## What you are asked to do
From the top of the entries below through the line containing "According to r2SCAN, Sr₄In₂Zn₆Sn₃Ge₅", return every line exactly as written, please, and stop there.

--- Provided data Enclosed Below ---

DFT results

| Formula | Symmetry | System | Method | Result |
|---|---|---|---|---|
| TaSnSe4 | - | free-standing 2D crystal, uniaxial strain of -1.5% parallel to the shortest primitive vector | CHGNet 0.3.0 (machine-learned potential) | energy relative to the unstrained structure 0.565 meV per atom; 2D uniaxial stress σ (positive in tension) -0.300 N/m |
| K2Li8NbSbO10 | P1 | - | PBEsol | cell volume per atom 10.8 A^3/atom |
| MgSnN2 | R3m | - | PET-OMAD-S (machine-learned potential) | incompressibility 120 GPa |
| Cd2Hg2SeTe3 | Cm | shear strain of +2.25% between the [100] and [010] directions | PET-MAD-S 1.6+D3(BJ) (machine-learned potential) | energy relative to the unstrained structure 0.535 meV per atom; shear stress component 0.230 GPa |
| InGaS2 | I222 | - | r²SCAN | cell volume per atom 23.5 A^3/atom |
| NaLiIr2O4 | P2/m | (010) plane strained biaxially by +2.4% | PBE | cell volume per atom 11.3 A^3/atom |
| Cs2ClBr | Fm-3m | - | SevenNet-l3i5 (machine-learned potential) | cell volume per atom 40.1 A^3/atom |
| RbAu3Se2 | P-3m1 | (0001) plane strained biaxially by +2.4% | PBEsol | m_e* 0.29 m₀ |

Calculated properties

According to r2SCAN+D3(BJ), C2HCl5 in Pnma (+0.8% uniaxial strain along [001]) has an average volume per atom of 21.3 A^3/atom.
According to r2SCAN, Sr₄In₂Zn₆Sn₃Ge₅ in Fmm2 (+1.5% biaxial strain in the (001) plane, other dimensions held) has a mean NN distance of 2.802 angstrom, a minimum distance from Zn to its nearest neighbors of 2.479 angstrom and a longest center-to-vertex distance in the Zn coordination polyhedron of 2.879 angstrom.
At the PBEsol level, CoAlF₆ in R-3 shows a formation energy from the elements of -2.61 eV atom⁻¹.
According to HSE06+D3(BJ), C₆H₂₂Br₄N₂Sn in P-1 (on the lattice of C6H22Cl4N2Sn) has a calculated lowest direct band-gap energy E_dir of 5.238 eV.
According to HSE06, ZrAu₂Al in P6₃/mmc (-1.6% biaxial strain in the (0001) plane) has a N(E) within ~0.2 eV of E_F of 0.403 states/eV per atom.
As measured, SiS2 (I-42d) has a volume of 21.34 Å³/atom (diffraction). According to HSE06, tetragonal SiS₂ has an average volume per atom of 22.6 A^3/atom.
At the PBEsol level, RbMgAuTe2 in I-4m2 shows a m_e* of 0.11 m₀.
At the HSE06 level, MnNbO₃ in R-3c shows a maximum atom-resolved spin moment of 4.515 Bohr magnetons.
According to WC, Sr₂Ca₂Bi₂Se in I4/mmm (at 2 GPa) has an average volume per atom of 33.0 A^3/atom.
According to LDA, HgBrI in Cmc21 (at 4 GPa) has a median optical excitation energy of 4.491 eV.
According to r2SCAN+D3(BJ), C₅H₇N₁₁O₆ in P-1 (at 2 GPa) (remark: without LO-TO splitting) has a highest optical phonon frequency at Γ of 3524 cm⁻¹.
According to LDA, Sr₄SO₃ in P-43m (remark: doubtful) has a hole conductivity effective mass (directional harmonic mean) of 3.616 m₀.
At the r²SCAN with HSE06 band edges level, Ni3B on CdZnTe2(110) (remark: this method failed its lab check) shows an n-SBH of 0.39 eV and a p-SBH of 1.08 eV.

compound & space group & functional & electric field gradient V$_{zz}$ at Al [×10²¹ V/m²] & electric field gradient V$_{zz}$ at Sn [×10²¹ V/m²] & tin electric field gradient (EFG) asymmetry parameter \\
\hline
tetragonal Ni$_{9}$Al$_{2}$Sn intermetallic & P4/mmm & DFT-r2SCAN & 0.00 & 2.76 & 0.00 \\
First-principles data

compound & symmetry & system & theory & result \\
\hline
In6NP5 & P3m1 & - & HISS & calculated largest E_g near the Fermi energy 0.276 eV; calculated HOMO-LUMO gap 0.276 eV \\
CoNiGe & Pmc21 & (110) surface, 10.0 Å film & DFT-r2SCAN & net spin moment 0.46 μ_B/atom \\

Compound  Symmetry  System  Functional  Remark  Result  experiment
MgZnSe2  Pmc21  Al on Zn's site  r2SCAN+rVV10 with HSE06 band edges  -  (0/1+) thermodynamic transition level above the valence band edge 2.96 eV; (0/1+) thermodynamic transition level below the conduction band edge 0.04 eV  -
ZnMoTeO6  P21212, no. 18  neutral O vacancy (VO), 4c site (0.22, 0.67, 0.11), under O-rich conditions  r2SCAN+rVV10  -  formation energy of the unrelaxed defect 4.22 eV; ΔM_tot 0.0 Bohr magnetons  -
zincblende GaP  F-43m, no. 216  Mg substitutional on Ga (MgGa)  DD-RSH-CAM  -  (1-/0) thermodynamic transition level above the valence band edge 0.06 eV; (1-/0) thermodynamic transition level below the conduction band edge 2.26 eV  GaP (F-43m): defect level above the valence band = 59.9 meV, or 0.0599 eV (for Mg, acceptor), defect level above the valence band = 0.06 eV (for Mg, acceptor)
α-Be3N2  -  (1 1 1) surface, top layer 3 Be, then 3 Be and 6 Be  r2SCAN  -  surface energy per unit area 1.4 J/m2  -
Lu(SeO3)F  P21/m  Cl on O's site, site 2e at 0.08 0.25 0.47  r2SCAN with HSE06 band edges  -  (0/1+) thermodynamic transition level above the valence band edge 2.23 eV; (0/1+) thermodynamic transition level below the conduction band edge 3.18 eV; (1-/0) thermodynamic transition level above the valence band edge 3.21 eV; (1-/0) thermodynamic transition level below the conduction band edge 2.20 eV  -
Ta2O5  Pmma  (102) surface, ending in half a plane of TaO over O  r2SCAN  -  filled surface-state level above E_v 0.97 eV; depth of empty surface states below the conduction band minimum 0.55 eV; mean in-plane tensile surface stress 4.0 N/m  -
HgCd3Te4  I-42m, no. 121  Er substitutional on Hg (ErHg)  r2SCAN+rVV10 with HSE06 band edges  4f levels left out  (0/1+) thermodynamic transition level above the valence band edge 1.14 eV; (0/1+) thermodynamic transition level below the conduction band edge 0.01 eV  -
Zn4(P2S6)3  C2/m, no. 12  S vacancy (VS), site multiplicity 4, Wyckoff letter i, coordinates 0.4, 0, 0.12  DD-RSH-CAM  further charges may be stable; From another starting structure this defect rearranged the whole cell, so a lower form exists, its energies are upper limits, and its levels may be wrong  (2-/0) thermodynamic transition level above the valence band edge 2.80 eV; (2-/0) thermodynamic transition level below the conduction band edge 0.72 eV  -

Calculated properties

Ta$_5$Al$_3$C (P6$_3$/mcm); r²SCAN; absorption of a small sphere in water (400 to 700 nm): 13 μm²/μm³; absorption of a small sphere in water (700 to 1350 nm): 4.6 μm²/μm³
La2MgAl (P4/mmm); r²SCAN; absorption of a small sphere in water (400 to 700 nm): 16 μm²/μm³; absorption of a small sphere in water (700 to 1350 nm): 4.3 μm²/μm³
ZrPtSi (Pnma); r²SCAN; absorption of a small sphere in water (400 to 700 nm): 12 μm²/μm³; absorption of a small sphere in water (700 to 1350 nm): 3.1 μm²/μm³
CeCr$_2$Si$_2$C (P4/mmm); r²SCAN; absorption of a small sphere in water (400 to 700 nm): 13 μm²/μm³; absorption of a small sphere in water (700 to 1350 nm): 5.3 μm²/μm³
FeIr3Al4 (I4/mmm); r²SCAN; absorption of a small sphere in water (400 to 700 nm): 15 μm²/μm³; absorption of a small sphere in water (700 to 1350 nm): 9.2 μm²/μm³
Ca$_3$Ni$_3$Ge (Cmcm); r²SCAN; absorption of a small sphere in water (400 to 700 nm): 24 μm²/μm³; absorption of a small sphere in water (700 to 1350 nm): 6.2 μm²/μm³
Y4Rh2CuGa (P4/mmm); r²SCAN; absorption of a small sphere in water (400 to 700 nm): 22 μm²/μm³; absorption of a small sphere in water (700 to 1350 nm): 8.9 μm²/μm³
CaIrGa$_3$Al (Pmma); r²SCAN; absorption of a small sphere in water (400 to 700 nm): 9.1 μm²/μm³; absorption of a small sphere in water (700 to 1350 nm): 4.6 μm²/μm³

1. LiSr2Fe3O6 (#69): PBE+U maximum spin magnetic moment on a single atom 3.620 Bohr magnetons
2. MnO (I-4m2): PBEsol+U maximum spin magnetic moment on a single atom 4.410 Bohr magnetons [lab value: MnO (rock-salt, Fm-3m): ordered moment 4.7 μB (for Mn)]
3. Ca2FeNbO6 (#123): LDA (remark: doubtful) maximum spin magnetic moment on a single atom 2.058 Bohr magnetons
4. BaMoP2O8 (#12), ε_[001] = -2%, uniaxial: PBEsol maximum spin magnetic moment on a single atom 1.659 Bohr magnetons, strain energy 1.637 meV atom⁻¹, uniaxial stress σ (positive in tension) -1.681 GPa [lab value: BaMoP2O8 (C2/m): ordered moment 1.42 μB (for Mo, with a calculated covalent form factor, at 1.5 K, by neutron diffraction, on a powder)]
First-principles data

trigonal ordered Zr0.5Ti1.5BS (space group P3m1) | HSE06 | E_f -1.24 eV per atom
rhombohedral Zr2GaC (space group R-3m) | PBEsol | E_f -0.80 eV per atom
tetragonal SrAl2Te4 (space group P4/nbm) | PBEsol | E_f -0.82 eV per atom
orthorhombic Cs2HgI (space group Cmcm) | LDA (remark: doubtful: it includes the strain energy of another functional's geometry) | E_f -0.97 eV per atom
DFT results

We ran HSE06 on ordered Ga0.25Al0.75As (Pmn2_1, No. 31) and found that its computed band gap is 2.02 eV. In the lab, Ga0.25Al0.75As (alloy, F-43m) shows a band gap of 2.0 eV (300 K, indirect, Schottky barrier photoresponse).
When BeAl2GeAs4 (I-42m, No. 121) is calculated with r2SCAN, the shear modulus is 50 GPa and the E is 123 GPa.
DFT results

Calculations on ordered KGe0.5Sn0.5Bi (P3m1) with TASK yield a calculated E_gap of 0.40 eV.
First-principles data

Q: What does PET-MAD-S 1.6+D3(BJ) (machine-learned potential) give for hexagonal LuHBrI (space group P6_3mc, no. 186)?
A: The compression modulus is 32 GPa.

Task: estimate the LDA result for trigonal scandium indium yttrium nitride Sc3In2YN6 (space group P-3m1, no. 164).
Answer: atomic volume 11.9 Å^3/atom

Q: What does HSEsol give for tetragonal scandium iridium nickel boride ScIr2NiB (space group P4/mmm, no. 123)?
A: The atomic volume is 12.8 Å^3/atom.

Task: estimate the evGW0@r2SCAN result for tetragonal cesium lithium iodide CsLiI2 (space group P4/nmm, no. 129) (ε_[001] = -3%, uniaxial).
Answer: computed minimum direct band gap 6.488 eV

Q: What does rVV10 give for rhombohedral lutetium lead iodide Lu2PbI2 (space group R-3m, no. 166) ((0001) biaxial strain, ε = -1.5%)?
A: The DOS within ~0.2 eV of E_F is 0.202 states/eV per atom, the energy difference ΔE with respect to the unstrained lattice is 3.303 meV/atom and the average in-plane normal stress (+ tensile, − compressive) is -0.922 GPa.

Task: estimate the SCAN+rVV10 result for rhombohedral Al2MgSiO6 (space group R-3, no. 148).
Answer: formation energy -3.17 eV per atom

Task: estimate the WC result for monoclinic Ag4AuSn intermetallic (space group C2, no. 5) (remark: doubtful: it includes the strain energy of another functional's geometry).
Answer: energy relative to the composition-weighted average of Au5Sn and Ag5Sn in their R32 forms -23.53 meV/atom

Q: What does PBEsol give for In2ScAl2N5 (space group R3m) (remark: without LO-TO splitting)?
A: The highest optical phonon frequency at Γ is 790 cm⁻¹.

Q: What does PBEsol give for tetragonal tungsten zinc silicide W2ZnSi3 (space group P4mm, no. 99) (remark: without LO-TO splitting)?
A: The highest optical phonon frequency at Γ is 390 cm⁻¹.

Q: What does BEEF-vdW give for Ti2Cd (space group I4/mmm) (remark: without LO-TO splitting)?
A: The highest optical phonon frequency at Γ is 266 cm⁻¹.

Task: estimate the rigid-ion Morse (force field) result for tetragonal barium titanium oxide Ba3Ti2O7 (space group I4/mmm, no. 139) (remark: without LO-TO splitting).
Answer: highest optical phonon frequency at Γ 696 cm⁻¹

Task: estimate the PBEsol result for SrLaSi2 (space group Cmcm).
Answer: DOS within ~0.2 eV of E_F 0.642 states/eV per atom, shear modulus (VRH average) 39.18 GPa, modulus of elasticity (Hill average) 94.21 GPa, Poisson's ratio from the Hill-averaged bulk and shear moduli 0.202, longitudinal sound velocity v_l (polycrystalline) 4.822 km s⁻¹ and transverse acoustic velocity v_T in polycrystalline form 2.946 km s⁻¹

orthorhombic S2 Te1 Tl2 (Cmc21) by mTASK (remark: doubtful) -> hole mass (harmonic mean over directions) 0.935 m_e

--- End of Enclosed Provided data ---

## Answer for this exercise
DFT results

| Formula | Symmetry | System | Method | Result |
|---|---|---|---|---|
| TaSnSe4 | - | free-standing 2D crystal, uniaxial strain of -1.5% parallel to the shortest primitive vector | CHGNet 0.3.0 (machine-learned potential) | energy relative to the unstrained structure 0.565 meV per atom; 2D uniaxial stress σ (positive in tension) -0.300 N/m |
| K2Li8NbSbO10 | P1 | - | PBEsol | cell volume per atom 10.8 A^3/atom |
| MgSnN2 | R3m | - | PET-OMAD-S (machine-learned potential) | incompressibility 120 GPa |
| Cd2Hg2SeTe3 | Cm | shear strain of +2.25% between the [100] and [010] directions | PET-MAD-S 1.6+D3(BJ) (machine-learned potential) | energy relative to the unstrained structure 0.535 meV per atom; shear stress component 0.230 GPa |
| InGaS2 | I222 | - | r²SCAN | cell volume per atom 23.5 A^3/atom |
| NaLiIr2O4 | P2/m | (010) plane strained biaxially by +2.4% | PBE | cell volume per atom 11.3 A^3/atom |
| Cs2ClBr | Fm-3m | - | SevenNet-l3i5 (machine-learned potential) | cell volume per atom 40.1 A^3/atom |
| RbAu3Se2 | P-3m1 | (0001) plane strained biaxially by +2.4% | PBEsol | m_e* 0.29 m₀ |

Calculated properties

According to r2SCAN+D3(BJ), C2HCl5 in Pnma (+0.8% uniaxial strain along [001]) has an average volume per atom of 21.3 A^3/atom.
According to r2SCAN, Sr₄In₂Zn₆Sn₃Ge₅ in Fmm2 (+1.5% biaxial strain in the (001) plane, other dimensions held) has a mean NN distance of 2.802 angstrom, a minimum distance from Zn to its nearest neighbors of 2.479 angstrom and a longest center-to-vertex distance in the Zn coordination polyhedron of 2.879 angstrom.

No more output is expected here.